If they're not a pop-punk band, then Courting is the UK's next indie pop darlings, right? Nope. Comparing anything to The 1975 is on the out for 2024, at least according to the band. But again, some of the results say otherwise and will remind listeners of the polarizing group. Hit play on the glamorous pop-rock of "We Look Good Together (Big Words)" or skip ahead to get lost in the lovelorn cliches and swooning grooves of "Emily G"; you'll hear it there, too. And here's the thing – they do the whole shiny indie pop thing better, even if written for kicks and giggles.

But the band doesn't stop there. Continuing to take cues from other genres, the bratty "Flex" has Courting harkening to the aughts when Franz Ferdinand and The Strokes were positioned at the forefront of that era's post-punk revival. Then there's the meticulously constructed artifice of "The Hills", which sounds like a Black Country, New Road song if you prompted an AI generator to write one. But that's not a jab; the track is futuristic and unravels in grandiose fashion. With the addition of skittering beats and Sean Murphy-O'Neill's vocals masked with autotune, as it is elsewhere, the cut is flashy and overdone but cathartic nonetheless. That's the deal with many of these songs – the dramatics – due in large part to the animated charisma of the band's lead. Murphy-O'Neill's vocal delivery on the record is so often melodramatic; on the one hand, you might cringe at its over-the-top pomp, but on the other, you admire his dedication to the overt while still maintaining the provocation and sarcasm indebted to the band's identity.

Even with all the genre-hopping and determination to deliver what Murphy-O'Neill describes as a record embracing the "obvious" and "things that everyone secretly wants but is afraid to admit," Courting refuses to sacrifice all complexity. They've made a record that certainly sounds fun, but its theatrical concept and lyrics about contemporary life – companionship, fame, etc – border on the absurd and indecipherable. It takes time to grasp these musings, but this impenetrability contrasts perfectly with the record's feigned pop triteness.
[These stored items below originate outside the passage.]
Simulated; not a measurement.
{"formula": "(NH4)2NaCrF6", "space_group": "Fm-3m", "property": "orbital make-up of the electronic states", "method": {"name": "r²SCAN+U (U = 1 eV on Cr), with Löwdin's projections of the states", "program": "our DFT code", "known_error": "In our tests on eleven compounds of Cr to Ni, VASP's U, which acts on other orbitals than our DFT code's, gave the d states 1 to 9 points more of the valence edge, in one made the lowest empty state another band's, and moved the d states' centre up by up to 0.4 eV and the anion's p down by up to 0.6 in the five where those were compared, while another choice of orbitals often changes a share by 10 to 60% of itself."}, "notes": ["Our DFT code projects the states on free atoms' orbitals, made orthogonal by Löwdin's method, and our own script averages over energy, so counts and shares are approximate.", "A shell's centre is the mean energy of the middle 80% of its filled states, over all its element's atoms, and its marks are the means around their 10% and 90% points. Its count includes its share of the bonds, so a formally empty shell has one too.", "What a shell has below the lowest energy that is counted, as in the 2s bands of N, O and F, is left out, so its count can be short.", "Energies are from the valence-band top, and states are counted down to −12 eV. A shell may have gaps between its marks, so its centre is a mean and needn't be a level. Weight in a distant band can pull a mark far out, and the centre too.", "The U lowers the filled states of the shell that it acts on and raises the empty ones, so these figures depend on its size.", "The shares of the highest filled and the lowest empty state are means over any states that are degenerate with them. Those within 0.3 eV can differ, since a flatter band nearby can outweigh that state.", "The rest of the states lies in shells that aren't named, such as most elements' outer s, or in no orbital, as between the atoms. Most metals' empty p shells aren't projected on, so their neighbours' counts and shares take in part of that weight.", "The remaining notes are on the crystal's structure and ground state.", "In our tests on five chlorides and bromides, the gap in r²SCAN with a U was up to 1.5 eV too narrow. We have tested no fluoride, whose gap may be several eV too narrow.", "r²SCAN+U can choose the wrong magnetic order, or give one to a crystal that really has none."], "caution": "The crystal's structure or ground state is in some doubt; see the notes after the results.", "values": {"filled_shells": {"Cr 3d": {"electrons_per_atom": 3.9, "centre_eV": -2.03, "lower_mark_eV": -4.6, "upper_mark_eV": 0.0}, "N 2p": {"electrons_per_atom": 4.2, "centre_eV": -7.83, "lower_mark_eV": -8.0, "upper_mark_eV": -6.5}, "H 1s": {"electrons_per_atom": 0.4, "centre_eV": -7.84, "lower_mark_eV": -8.0, "upper_mark_eV": -7.5}, "F 2p": {"electrons_per_atom": 5.7, "centre_eV": -3.35, "lower_mark_eV": -4.6, "upper_mark_eV": -2.4}}, "shares_within_0.3_eV_of_the_valence_band_top_percent": {"Cr 3d": 69, "F 2p": 28, "H 1s": 1, "the rest": 3}, "shares_within_0.3_eV_of_the_conduction_band_bottom_percent": {"Cr 3d": 73, "F 2p": 20, "the rest": 7}, "shares_of_the_highest_filled_state_percent": {"Cr 3d": 68, "F 2p": 29, "the rest": 2}, "shares_of_the_lowest_empty_state_percent": {"Cr 3d": 74, "F 2p": 16, "the rest": 10}, "other_spins_edge_below_the_valence_band_top_eV": 2.23, "other_spins_edge_above_the_conduction_band_bottom_eV": 0.81, "top_and_bottom_have_opposite_spins": false}, "structure": {"cell": {"a": 8.476}, "sites": [["Na", "4a", 0, 0, 0], ["Cr", "4b", 0.5, 0.5, 0.5], ["N", "8c", 0.25, 0.25, 0.25], ["H", "32f", 0.3195, 0.3195, 0.3195], ["F", "24e", 0.2744, 0, 0]], "relaxed_in": "r²SCAN+U (U = 1 eV on Cr)", "starting_structure": "a calculated one from the Materials Project"}, "ground_state": {"method": "r²SCAN+U", "program": "our DFT code", "energy_above_hull_meV_per_atom": 0, "magnetic_order": "ferromagnetic", "kind_of_order_is_decided_in_this_method": false}, "notes_on_the_results": {"notes": ["The remaining notes are on the crystal's structure and ground state.", "The magnetic order is undecided, since the lowest states are too close to rank with confidence.", "The gap depends on the order: in r²SCAN+U and on the same k-points, another state, with opposed spins and no net moment, has a gap that is 0.07 eV wider."]}, "run_times": {"this_property": ["Our DFT code, r²SCAN+U single point with density of states (18 atoms, 5×5×5 k-mesh, 12×12×12 k-mesh for the density of states, spin-polarised): 12 s on 16 vCPUs (AMD EPYC)."]}}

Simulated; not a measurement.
{"formula": "W3Rh5", "space_group": "Amm2", "property": "optical response and colour of a metal", "method": {"name": "r²SCAN", "program": "dft", "known_error": "In our tests on 21 metals, its reflectance near 633 nm missed the measured one by 4 percentage points in the median, but by 19 to 28 in copper, TiN and AuAl₂, and in an earlier test by 38 in VN."}, "notes": ["The spectrum is that of independent particles, without local fields or spin–orbit coupling. The free electrons' damping isn't calculated, but taken as 0.1 eV. The transitions between bands are smeared by 0.1 eV, and their lifetimes, which would smooth peaks and dips, are left out.", "A reflectance is a flat surface's at normal incidence, and the colour is that of its mirror reflection in daylight. They and ε are means over polarisations. The film is free-standing and has that mean ε, and the sunlight is AM1.5G. The sphere is far smaller than the wavelength, and a value for a range is a mean over photon energy.", "The lowest plasmon is taken as the first energy at which ε₁ rises through zero with an ε₂ under 2, or under 5 if that zero is sharp. The strongest peak of energy loss can lie far higher. Over 8 eV ε₁ often grazes zero, so the plasmon can be many eV wide, and another zero could have counted. Its energy hasn't been tested against measurement."], "structure": {"cell": {"a": 4.389, "b": 5.467, "c": 9.567}, "sites": [["W", "2a", 0, 0, 0], ["W", "2a", 0, 0, 0.493], ["W", "2b", 0.5, 0, 0.6669], ["Rh", "2b", 0.5, 0, 0.1632], ["Rh", "4d", 0, 0.2488, 0.2436], ["Rh", "4e", 0.5, 0.2479, 0.9132]], "relaxed_in": "r²SCAN", "starting_structure": "a calculated one, made by putting other elements into a structure from the Materials Project or the Crystallography Open Database and relaxing it with the learned potential PET-OMat"}, "values": {"unscreened_plasma_energy_of_free_electrons_eV": 4.2, "least_unscreened_plasma_energy_over_polarisations_eV": 3.88, "polarisation_of_plasmon_and_onset": "along b", "lowest_plasmon_eV": 10.45, "interband_onset_eV": null, "reflectance_percent": {"450 nm": 63, "550 nm": 61, "633 nm": 62, "650 nm": 62}, "permittivity_at_633_nm": {"ε1": 4.6, "ε2": 38}, "interband_ε2": {"0.5 eV": 114, "0.75 eV": 73, "1 eV": 50, "1.25 eV": 46, "1.5 eV": 38, "2 eV": 37, "3 eV": 29, "5 eV": 12}, "colour_CIELAB": {"L*": 83, "a*": 0, "b*": -1, "C*": 1}, "sunlight_absorbed_by_an_opaque_piece_percent": 35, "daylight_through_a_10_nm_film_percent": 11, "width_of_hyperbolic_range_eV": 0.0, "absorption_of_a_small_sphere_in_water_um2_per_um3": {"400 to 700 nm": 7.5, "700 to 1350 nm": 3.2}, "mean_interband_ε2_from_800_to_2500_nm": 61}, "ground_state": {"method": "r²SCAN", "program": "dft", "energy_above_hull_meV_per_atom": 55, "magnetic_order": "none"}, "notes_on_the_results": {"notes": ["The free electrons' plasma energy is 4.20 eV (3.9 along a, 4.4 along b and 4.3 along c). The plasmon is given for light polarised along b, where the crystal conducts best. That polarisation's ε₁ first rises through zero at 0.93 eV, but with an ε₂ of 52 that is too damped to count as a plasmon. The lowest zero that is sharp, or has little loss, is the plasmon at 10.45 eV.", "For light polarised along b, the ε₂ of the transitions between bands is already over 1 at 0.3 eV, the lowest energy that is looked at, so no onset is given. A clear window, in which it stays under 1 just above the plasmon, is looked for only where the plasmon lies under 5 eV.", "At 633 nm, by axis, ε is −2.5 + 34i along a, 1.4 + 47i along b and 15 + 33i along c. Depending on the polarisation, it reflects 63% along a, 66% along b and 57% along c, a contrast of 9 points.", "The absorption of a small sphere of it in water has no strong, clear peak between 0.5 and 5 eV, but rises to 37 μm² per μm³ by 5 eV. The sphere's plasmon needs ε₁ near −3.5 and a small ε₂.", "From 0.93 eV to 2.87 eV, ε₁ is negative for one polarisation and positive for another. But to count as hyperbolic it has to be larger in size than ε₂ in both, and no such range is 0.05 eV wide. Within that stretch it comes nearest at 2.49 eV, where ε is 2.7 + 33i along a, −6.7 + 35i along b and 7.7 + 40i along c."]}, "run_times": {"this_property": ["r²SCAN single point with independent-particle optics (8 atoms, 504 k-points, 252-point k-mesh for the optics, 141 bands, k·p interpolation between the k-points): 66 s on 4 vCPUs (AMD EPYC)."]}}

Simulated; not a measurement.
{"material": "amorphous SiO₂/largely crystalline HfO₂ with an oxide layer of 75% Sn and 25% Lu", "family": "dipole layers between amorphous silica and largely crystalline hafnia", "design": {"dopant": "Lu", "codopant": "Sn", "share": 75}, "added_cations_1e14_per_cm2": {"Lu": 1.81, "Sn": 5.44}, "method": "Learned potentials made this structure. NEP89 quenched the two films, and PET-MAD relaxed them, and then, with every mass set to 25 u, melted the middle of the stack at 5000 K, held it at 3200 K for 4.5 ps, cooled it to 1400 K in 9 ps and then to 100 K, and relaxed it. r²SCAN at 500 eV (PAW, Γ point, dipole correction) then relaxed it for up to 12 steps, towards 0.12 eV/Å. Atoms tagged 0 stayed where the potentials put them, and those tagged 2 moved as one body. The undoped stacks' and crystalline oxides' values were calculated beforehand in the DFT code, with the same PAW files. A threshold shift is the vacuum step of a blank, which is the same stack with a layer of HfO₂, less this stack's.", "check_against_measurements": "This method missed its check: for six elements, differences between mean shifts were 0.32 V off, where 0.25 was allowed and predicting no change gives 0.44. That supports a large change's direction, and not its size. The other quantities are unchecked. No measured shift was compared for Lu. No measured shift was compared for Sn.", "limits": "There is no silicon channel, gate metal or fixed charge, and the layer was put at the interface by hand. The potentials have no explicit long-range electrostatics. PET-MAD's energies favour large dipoles more than r²SCAN's do, so it probably exaggerates differences between layers. The slab's free faces can set its gap. The melt's height is fixed by an assumed volume for each oxide, which the added thickness mostly repeats.", "note": "This is one small glass. Its step scatters from glass to glass by 0.6 to 1.2 V, depending on the layer, so only the mean of many is a prediction. A state's shares are as the DFT code divides it among the atoms, and another division would give other shares.", "zero_of_the_shifts": "The blank only adds HfO₂ to HfO₂, which should shift nothing, yet its vacuum step lies 0.26 ± 0.05 V from that of the stack with no layer, for an unknown cause. So the zero of these shifts is unsure by about that much, and those from the blank were mostly more negative than the measured ones. This layer's mean shift is negative from the blank and positive from the stack with no layer, so the calculation doesn't show which way it moves a threshold.", "threshold_shift_of_all_cells_V": {"mean": -0.09, "standard_error": 0.071, "cells": 122, "mean_from_the_stack_with_no_layer": 0.162}, "r2SCAN": {"vacuum_step_hafnia_less_silica_eV": -0.796, "slab_gap_eV": 1.546, "highest_filled_state_shares": {"O": 0.95, "Si": 0.0, "Hf": 0.05, "Lu": 0.0, "Sn": 0.0}, "lowest_empty_state_shares": {"O": 0.53, "Si": 0.04, "Hf": 0.01, "Lu": 0.01, "Sn": 0.42}, "threshold_shift_V": -0.154, "largest_force_left_eV_per_angstrom": 0.221, "dopants": {"Lu": {"effective_coordination_number": 4.92, "oxygen_bond_angstrom": 2.148, "share_of_its_oxygens_on_Si": 0.8, "share_of_its_oxygens_on_Hf": 0.3}, "Sn": {"effective_coordination_number": 4.73, "oxygen_bond_angstrom": 2.035, "share_of_its_oxygens_on_Si": 0.46, "share_of_its_oxygens_on_Hf": 0.54}}, "Si_O_Si_bridges": 39, "oxygens_on_one_Si": 18, "O_O_bonds": 0}, "structure_from_the_learned_potentials": {"cell_angstrom": [10.5, 10.5, 29.0], "elements": "O O O O Si O O Si O O O Si O O Si O O Si O O O O O O O O O O Si O Si O Si O O Si O Si O O O O Si O Si O O Si O O Si Si Si O O Si O O O O O Si Si O Si Si O Si Si Si O O O O O O O O O O Hf Hf Hf Hf Hf O Hf O O Hf Hf O O O O O O O O Hf O O O Hf Hf O Hf O O Hf Hf O Hf O O Hf O O O O O O Hf O O Hf Hf Hf O O Hf Hf Hf O Hf O O O O O O O O O O O O O Lu O O Lu Sn O Sn Sn Sn O O O Sn O O Sn O O O", "tags": "01000010101100001000110010110110011101110110101010101000111111100011011021212121222121112212122222112212122111122221211112211211211122221111122111111111111111111111111", "positions_angstrom": [[1.927, 1.31, 7.592], [9.385, 0.45, 12.007], [3.949, 4.829, 5.82], [0.362, 1.265, 5.471], [1.901, 1.433, 5.959], [4.692, 8.739, 5.336], [9.722, 4.578, 16.119], [2.369, 4.428, 5.95], [3.306, 3.609, 11.747], [0.579, 6.617, 7.394], [1.309, 9.398, 11.968], [5.734, 3.48, 14.62], [9.398, 4.539, 7.172], [5.057, 4.369, 8.021], [8.849, 8.543, 6.016], [2.846, 0.21, 5.444], [2.103, 8.23, 9.75], [0.757, 1.27, 8.708], [10.086, 7.746, 5.295], [2.122, 8.178, 5.815], [1.719, 8.887, 16.066], [9.024, 2.556, 10.587], [7.41, 8.107, 5.383], [7.438, 3.297, 8.397], [5.591, 3.101, 13.048], [5.612, 6.641, 6.63], [4.562, 7.65, 9.297], [3.912, 7.661, 11.742], [5.364, 5.053, 6.59], [0.654, 4.021, 11.645], [4.934, 3.8, 11.75], [6.166, 9.104, 7.454], [8.04, 3.655, 6.92], [1.268, 0.807, 14.161], [10.301, 4.888, 9.448], [8.719, 8.81, 9.18], [9.86, 1.13, 7.904], [4.482, 1.637, 16.6], [4.358, 0.334, 12.201], [0.898, 2.601, 9.547], [2.357, 2.89, 5.397], [8.527, 10.442, 9.567], [0.338, 8.287, 15.539], [6.804, 4.389, 6.109], [2.125, 4.748, 11.713], [1.598, 4.3, 7.406], [6.366, 9.029, 12.308], [5.981, 8.136, 6.147], [6.898, 0.968, 11.345], [1.528, 5.65, 5.196], [5.717, 10.345, 11.468], [9.491, 1.085, 6.316], [6.234, 4.114, 9.165], [8.904, 10.156, 5.865], [3.611, 9.394, 7.642], [0.962, 7.053, 5.877], [4.921, 7.895, 14.557], [10.068, 8.421, 10.017], [7.457, 8.134, 9.808], [1.011, 0.053, 9.673], [6.806, 5.47, 9.724], [8.438, 0.999, 10.814], [3.236, 7.275, 10.322], [8.875, 8.168, 7.59], [4.966, 9.235, 8.533], [0.256, 5.11, 7.91], [7.159, 2.924, 15.146], [10.344, 3.511, 10.341], [3.306, 9.262, 6.043], [0.955, 9.14, 10.419], [5.285, 10.075, 9.861], [8.444, 2.309, 6.096], [2.645, 6.585, 23.742], [2.508, 0.224, 20.102], [2.641, 1.336, 23.745], [4.468, 2.487, 17.967], [6.143, 9.025, 23.801], [3.06, 0.788, 16.484], [4.39, 1.375, 21.791], [4.356, 10.303, 18.469], [9.644, 5.214, 22.271], [4.393, 2.628, 23.375], [0.894, 7.877, 23.372], [9.824, 9.39, 18.572], [7.892, 7.878, 23.372], [9.676, 5.284, 20.031], [0.933, 6.501, 19.634], [9.601, 2.67, 19.843], [7.892, 1.378, 21.79], [0.893, 2.627, 23.373], [1.004, 1.686, 19.648], [2.644, 9.026, 23.804], [2.109, 5.58, 13.076], [0.895, 4.099, 21.984], [0.889, 1.377, 21.789], [2.643, 3.777, 23.802], [9.642, 6.582, 23.743], [7.89, 6.628, 21.788], [4.191, 8.163, 17.488], [2.627, 9.458, 17.807], [6.141, 6.584, 23.743], [9.643, 3.773, 23.796], [6.256, 0.209, 20.065], [2.645, 10.464, 22.276], [1.21, 1.676, 16.128], [6.143, 1.335, 23.745], [6.143, 5.214, 22.272], [0.85, 0.258, 17.955], [4.71, 5.284, 17.827], [7.771, 6.525, 19.674], [4.358, 1.32, 19.737], [7.893, 9.351, 21.985], [6.143, 10.464, 22.275], [9.644, 9.022, 23.796], [6.144, 3.776, 23.799], [7.718, 1.66, 19.67], [4.391, 6.625, 21.786], [5.459, 5.073, 14.916], [3.032, 6.174, 15.644], [5.816, 0.63, 16.556], [6.147, 5.345, 20.172], [4.393, 4.099, 21.985], [4.393, 7.876, 23.373], [2.596, 5.762, 10.443], [1.368, 8.303, 18.858], [7.893, 2.628, 23.373], [6.071, 9.335, 17.993], [4.833, 6.609, 16.393], [4.393, 9.349, 21.986], [2.829, 2.77, 19.844], [9.602, 4.031, 18.233], [4.438, 4.328, 19.454], [9.645, 10.464, 22.273], [0.897, 9.35, 21.986], [2.643, 5.214, 22.272], [7.892, 4.1, 21.984], [0.68, 2.774, 17.837], [9.504, 7.753, 19.603], [10.24, 8.924, 14.213], [7.795, 10.36, 14.671], [0.801, 5.494, 17.912], [9.643, 1.332, 23.745], [0.892, 6.625, 21.788], [5.955, 2.748, 19.93], [9.658, 8.263, 16.729], [8.052, 2.627, 17.832], [0.267, 6.693, 15.181], [8.155, 5.719, 17.823], [6.12, 7.054, 10.83], [4.554, 2.594, 15.326], [2.676, 5.466, 20.111], [3.996, 6.31, 13.478], [8.748, 6.367, 15.998], [5.239, 5.386, 11.991], [7.738, 1.362, 16.23], [2.764, 9.991, 13.239], [9.797, 0.27, 13.861], [9.695, 1.334, 15.613], [5.544, 3.244, 10.359], [7.917, 6.992, 14.327], [1.318, 5.17, 15.936], [8.009, 10.454, 17.936], [9.693, 0.151, 20.122], [6.761, 8.631, 14.384], [6.636, 8.042, 16.468], [6.713, 8.074, 19.286], [1.788, 3.37, 15.43]]}, "structure_after_r2SCAN": {"cell_angstrom": [10.5, 10.5, 29.0], "elements": "O O O O Si O O Si O O O Si O O Si O O Si O O O O O O O O O O Si O Si O Si O O Si O Si O O O O Si O Si O O Si O O Si Si Si O O Si O O O O O Si Si O Si Si O Si Si Si O O O O O O O O O O Hf Hf Hf Hf Hf O Hf O O Hf Hf O O O O O O O O Hf O O O Hf Hf O Hf O O Hf Hf O Hf O O Hf O O O O O O Hf O O Hf Hf Hf O O Hf Hf Hf O Hf O O O O O O O O O O O O O Lu O O Lu Sn O Sn Sn Sn O O O Sn O O Sn O O O", "tags": "01000010101100001000110010110110011101110110101010101000111111100011011021212121222121112212122222112212122111122221211112211211211122221111122111111111111111111111111", "positions_angstrom": [[1.927, 1.31, 7.592], [9.508, 0.518, 11.867], [3.949, 4.829, 5.82], [0.362, 1.265, 5.471], [1.901, 1.433, 5.959], [4.692, 8.739, 5.336], [10.024, 4.429, 15.786], [2.369, 4.428, 5.95], [3.281, 3.533, 11.702], [0.579, 6.617, 7.394], [1.162, 9.363, 11.83], [5.978, 3.549, 14.467], [9.398, 4.539, 7.172], [5.057, 4.369, 8.021], [8.849, 8.543, 6.016], [2.846, 0.21, 5.444], [2.007, 8.128, 9.692], [0.757, 1.27, 8.708], [10.086, 7.746, 5.295], [2.122, 8.178, 5.815], [1.97, 8.866, 15.887], [8.979, 2.61, 10.55], [7.41, 8.107, 5.383], [7.438, 3.297, 8.397], [5.702, 3.218, 12.893], [5.612, 6.641, 6.63], [4.523, 7.675, 9.546], [3.502, 7.947, 11.99], [5.364, 5.053, 6.59], [0.619, 4.016, 11.705], [4.889, 3.832, 11.663], [6.166, 9.104, 7.454], [8.04, 3.655, 6.92], [1.647, 0.511, 13.883], [10.356, 4.866, 9.459], [8.635, 8.854, 9.112], [9.86, 1.13, 7.904], [4.766, 1.633, 16.422], [4.447, 0.26, 12.253], [0.903, 2.527, 9.657], [2.357, 2.89, 5.397], [8.48, 10.472, 9.522], [0.596, 8.209, 15.415], [6.804, 4.389, 6.109], [2.107, 4.664, 11.862], [1.598, 4.3, 7.406], [6.415, 8.959, 12.191], [5.981, 8.136, 6.147], [6.924, 0.958, 11.354], [1.528, 5.65, 5.196], [5.794, 10.294, 11.418], [9.491, 1.085, 6.316], [6.241, 4.104, 9.137], [8.904, 10.156, 5.865], [3.611, 9.394, 7.642], [0.962, 7.053, 5.877], [5.051, 7.969, 14.433], [9.921, 8.374, 10.002], [7.307, 8.22, 9.64], [0.99, -0.046, 9.543], [6.892, 5.425, 9.714], [8.445, 1.038, 10.769], [3.14, 7.33, 10.472], [8.875, 8.168, 7.59], [4.966, 9.235, 8.533], [0.256, 5.11, 7.91], [7.431, 2.962, 14.877], [10.347, 3.507, 10.37], [3.306, 9.262, 6.043], [0.836, 9.062, 10.279], [5.249, 10.123, 9.843], [8.444, 2.309, 6.096], [2.977, 6.345, 23.479], [2.822, -0.032, 19.743], [2.972, 1.096, 23.482], [4.684, 2.504, 17.782], [6.474, 8.786, 23.538], [3.37, 0.749, 16.259], [4.722, 1.136, 21.528], [4.707, 10.341, 18.133], [9.975, 4.974, 22.008], [4.725, 2.389, 23.112], [1.226, 7.638, 23.109], [10.152, 9.199, 18.377], [8.223, 7.638, 23.109], [10.02, 5.093, 19.75], [1.247, 6.33, 19.364], [9.943, 2.508, 19.576], [8.224, 1.138, 21.527], [1.225, 2.388, 23.11], [1.325, 1.535, 19.432], [2.975, 8.786, 23.541], [2.178, 5.33, 13.324], [1.226, 3.86, 21.721], [1.221, 1.137, 21.526], [2.975, 3.537, 23.539], [9.973, 6.342, 23.48], [8.222, 6.388, 21.525], [4.405, 8.056, 17.518], [2.923, 9.432, 17.725], [6.473, 6.345, 23.479], [9.975, 3.534, 23.533], [6.594, -0.025, 19.79], [2.977, 10.224, 22.013], [1.503, 1.541, 15.953], [6.474, 1.096, 23.482], [6.474, 4.974, 22.008], [1.1, 0.154, 17.73], [5.169, 5.214, 17.625], [8.1, 6.352, 19.428], [4.698, 1.244, 19.508], [8.224, 9.111, 21.722], [6.475, 10.225, 22.012], [9.975, 8.782, 23.533], [6.475, 3.536, 23.536], [8.118, 1.458, 19.414], [4.722, 6.386, 21.522], [5.709, 5.151, 14.716], [3.293, 6.114, 15.608], [6.136, 0.679, 16.332], [6.502, 5.129, 19.914], [4.724, 3.859, 21.722], [4.724, 7.636, 23.11], [2.54, 5.836, 10.737], [1.612, 8.17, 18.617], [8.225, 2.389, 23.11], [6.434, 9.344, 17.912], [5.098, 6.644, 16.362], [4.725, 9.109, 21.723], [3.097, 2.549, 19.705], [9.958, 3.906, 17.971], [4.775, 4.238, 19.209], [9.976, 10.224, 22.01], [1.228, 9.11, 21.723], [2.975, 4.974, 22.009], [8.224, 3.861, 21.72], [1.049, 2.653, 17.598], [9.822, 7.564, 19.397], [10.462, 8.791, 14.067], [8.036, 10.306, 14.438], [1.089, 5.361, 17.609], [9.975, 1.092, 23.482], [1.224, 6.385, 21.525], [6.336, 2.517, 19.653], [9.876, 8.161, 16.541], [8.415, 2.522, 17.56], [0.539, 6.63, 15.013], [8.499, 5.586, 17.55], [6.29, 6.994, 10.832], [4.83, 2.671, 15.206], [3.004, 5.277, 19.803], [4.079, 6.31, 13.556], [9.051, 6.216, 15.722], [5.045, 5.466, 11.824], [8.023, 1.373, 15.948], [2.811, 9.832, 12.761], [10.035, 0.101, 13.65], [10.009, 1.267, 15.29], [5.505, 3.246, 10.296], [8.116, 6.959, 14.137], [1.589, 5.021, 15.587], [8.319, 10.381, 17.707], [9.946, -0.022, 19.881], [6.952, 8.592, 14.31], [6.838, 8.061, 16.295], [7.025, 7.869, 18.999], [2.05, 3.188, 15.161]]}, "run_times": ["melt and quench of 2 cells with the learned potential PET-MAD, 64 runs (167 atoms): 2,305 to 6,877 s each on 4 vCPUs (AMD EPYC, Intel Xeon).", "r²SCAN relaxation, 128 runs (167 atoms): 154 to 1,148 s each on 16 vCPUs (AMD EPYC, Intel Xeon).", "HSE06 single point, 4 runs (167 atoms): 559 to 958 s each on 16 vCPUs (AMD EPYC, Intel Xeon)."]}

Courting will never abandon their ridiculous tendencies, even when leaning familiar and serviceable. The results may come across as a superficial sampling of what Courting are capable of, and yet, it's everything but. There's a distinct and purposeful artifice surrounding New Last Name that lends it enough intrigue and depth while still being able to simply say, "See, we can do this too." And you know what? They can! It's an irresistible mess made with exploratory abandon and the demeanour to show off and articulate a thing or two about expectations and pandering. Courting are less squid, shame, or insert any of their contemporaries these days; they're more Killers, Strokes, and whatever hyper-pop artist you fancy – and somehow, putting on a couple of new get-ups makes New Last Name so uniquely them.